Other unikernels using this approach are available too. If you’re curious, check out this tutorial on creating a unikernel in OCaml.
Deployment
ptt also tackles the deployment question. We have an article presenting the “stateless” aspect of ptt. We’d also like to (re)introduce Albatross, our secure unikernel orchestrator, and Mollymawk, a web interface for deploying unikernels (which is itself a unikernel).
More broadly, this is what our cooperative is working towards: we really want to improve the user experience, whether you’re a developer or a deployer. We believe that actually developing, deploying, and using our unikernels is the only way to get them adopted more widely. So make sure to follow us on these projects too!
Usage
Along the way, we found it really helpful to have a tool that lets you track every stage of an email’s lifecycle. That’s how blaze came about: a Swiss Army knife for handling emails.
It’s still experimental, but it already lets you:
- use our archive system (generate, read, index, etc.)

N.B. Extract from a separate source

Computed values

According to LDA (VWN), Mn₃Co₂Pt₃Ni₄ intermetallic (P2/m, monoclinic) ([100], [010] shear strain component = +2.25%) has a magnetization M of 1.2 μB per atom. At the r2SCAN level, USSe (Pnma) (+1% uniaxial strain along [100]) shows a magnetization M of 0.7 μB per atom. Experiment gives unstrained USSe (PbCl2 type, Pnma) a saturation moment per atom of 0.333 μB. At the TASK level, IrNi₄ intermetallic (I4/mmm, tetragonal) shows a magnetization M of 0.7 μB per atom. At the r2SCAN level, Mn2Ir4InAl (P4/mmm) shows a magnetization M of 1.0 μB per atom. According to r2SCAN, FeCoNi14 (Amm2) has a magnetization M of 0.9 μB per atom. At the LDA level, V₂S₃Se (P3m1, trigonal) (with the lattice vectors of Cr₂S₃Se) shows a magnetization M of 0.0 μB per atom. According to r²SCAN+rVV10, C4H12Br4FeAs (F-43m) (at 3 GPa) has a magnetization M of 0.2 μB per atom. According to MVS, VNi8 (I4/mmm) (remark: doubtful) has a magnetization M of 0.3 μB per atom. According to HSEsol, MgNi₅Sn intermetallic (P4/mmm, tetragonal) (with the lattice vectors of MgPd₅Sn) has a magnetization M of 0.6 μB per atom. According to OFR2, calcium molybdenum fluoride (CaMoF₆) (Fm3̄m, cubic) has a magnetization M of 0.2 μB per atom. According to r2SCAN, magnesium vanadium oxide (MgVO₃) (Cmcm, orthorhombic) has a magnetization M of 0.2 μB per atom. At the LAK level, Mo₃TaSe₆Te₂ (P3m1, trigonal) shows a magnetization M of 0.1 μB per atom. At the TASK level, CrRbSe₂O₈ (P3̄, trigonal) shows a magnetization M of 0.2 μB per atom. At the r²SCAN+rVV10 level, MnCoNiAu6 (Cm) shows a magnetization M of 0.8 μB per atom. At the rev-vdW-DF2 level, vanadium tin platinum selenide (VSn₂PtSe₈) (P3̄m1, trigonal) shows a magnetization M of 0.1 μB per atom. At the HSE06 level, copper aluminum fluoride (CuAlF₆) (P3̄, trigonal) (biaxially strained by -2.4% in the (0001) plane, cell otherwise fixed) (remark: doubtful) shows a magnetization M of 0.1 μB per atom. At the HSE06 level, barium iron tantalum oxide (Ba₃FeTa₂O₉) (P3̄m1, trigonal) (+3% (0001) biaxial strain) shows a magnetization M of 0.3 μB per atom. At the LDA (VWN) level, manganese nickel germanide (MnNiGe) (P6₃/mmc, hexagonal) (AFM ↑↑↓↓) shows a magnetization M of 0.0 μB per atom. At the mTASK level, LaCoZn₃ intermetallic (Pm3̄m, cubic) (pressurized to 15 GPa) (remark: doubtful) shows a magnetization M of 0.3 μB per atom. At the MS-B86bl level, CrGeAl₂ (I4/mmm, tetragonal) ([100], [001] shear strain component = +5.4%) shows a magnetization M of 0.0 μB per atom. According to PBEsol+SOC, 2H-copper(I) chromite (AFM ↑↑↓↓) has a magnetization M of 0.0 μB per atom. According to HSE06, barium hafnium manganese oxide (Ba₃HfMn₂O₉) (P3̄m1, trigonal) ([0001], [112̄0] shear strain component = +1.5%) has a magnetization M of 0.0 μB per atom. At the SCAN level, Co₂NiAl intermetallic (Fm3̄m, cubic) (uniaxially strained by +1.6% along [111], zero transverse strain) shows a magnetization M of 0.8 μB per atom. According to vdW-DF2, MnN₂Se₂ (P3̄m1, trigonal) (-1.5% (0001) biaxial strain) has a magnetization M of 0.5 μB per atom. According to HSE06, VPd₃ intermetallic (P6₃/mmc, hexagonal) (+0.75% (0001) biaxial strain) has a magnetization M of 0.5 μB per atom. According to r2SCAN, oxyvanite (trivanadium pentoxide) (pressurized to 2.5 GPa) has a magnetization M of 0.6 μB per atom. At the PBE0 level, CuS₂C₂O₆H₆ (P1̄, triclinic) shows a magnetization M of 0.1 μB per atom. According to N12, Au₂UB₂C (I4/mmm, tetragonal) has a magnetization M of 0.0 μB per atom. According to r2SCAN, Cr₅Te₆Se₂ (C2/m, monoclinic) has a magnetization M of 1.1 μB per atom. According to r2SCAN, WTi3O8 (Immm) has a magnetization M of 0.2 μB per atom. At the LDA+U level, barium cobalt mercury oxide (Ba₂CoHgO₄) (P2/m, monoclinic) shows a magnetization M of 0.4 μB per atom. At the HSE06 level, GaCo₂Ir₂Mn₂Si (P4̄m2, tetragonal) (+1.5% (001) biaxial strain) shows a magnetization M of 1.3 μB per atom.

- handle other archives such as
mboxormaildir - communicate via the POP3 protocol
- sign and verify emails (DKIM and ARC)
- build emails from the command line
- send emails
- run a small local SMTP server
blaze is how we iterate on our library APIs and validate implementations. It’s experimental, but it’s gradually turning into a full email client.
Archiving & Indexing
We’d also like to present the stem project, which extracts word roots from a document (such as an email) and tokenises them to get something analysable without the complexity of natural language. This tokenisation is what powers our small bm25 search engine. You can see results here.
This is also what drives our caml-list search engine, available as a unikernel: blame, which you can try at https://caml-list.robur.coop (powered by vif).
Beyond search, there’s also email indexing via Message-IDs. For that we built bancos: a persistent radix tree in OCaml that supports parallel access! More details here.
Finally, our indexing system uses the PACKv2 format (the same one Git uses to store objects), implemented by the carton library. It has proven its stability through the ocaml-git project, so we decided to reuse it for archiving emails (much like public-inbox did, though in a different form).
Conclusion
Thanks to all this work, OCaml now has a solid set of email-related projects. This journey started back in 2016 and there’s still a long way to go, as we always aim to offer robu(r)st, battle-tested solutions. Unlike some implementations in other languages (though we are in discussion with folks in the Rust community), ours actually adhere to the standards!
It may not seem like a big deal, and you won’t see any major difference when just exchanging emails, but we believe this approach paves the way for a better internet. In the form of unikernels, it represents a genuine reclaiming of the means of communication!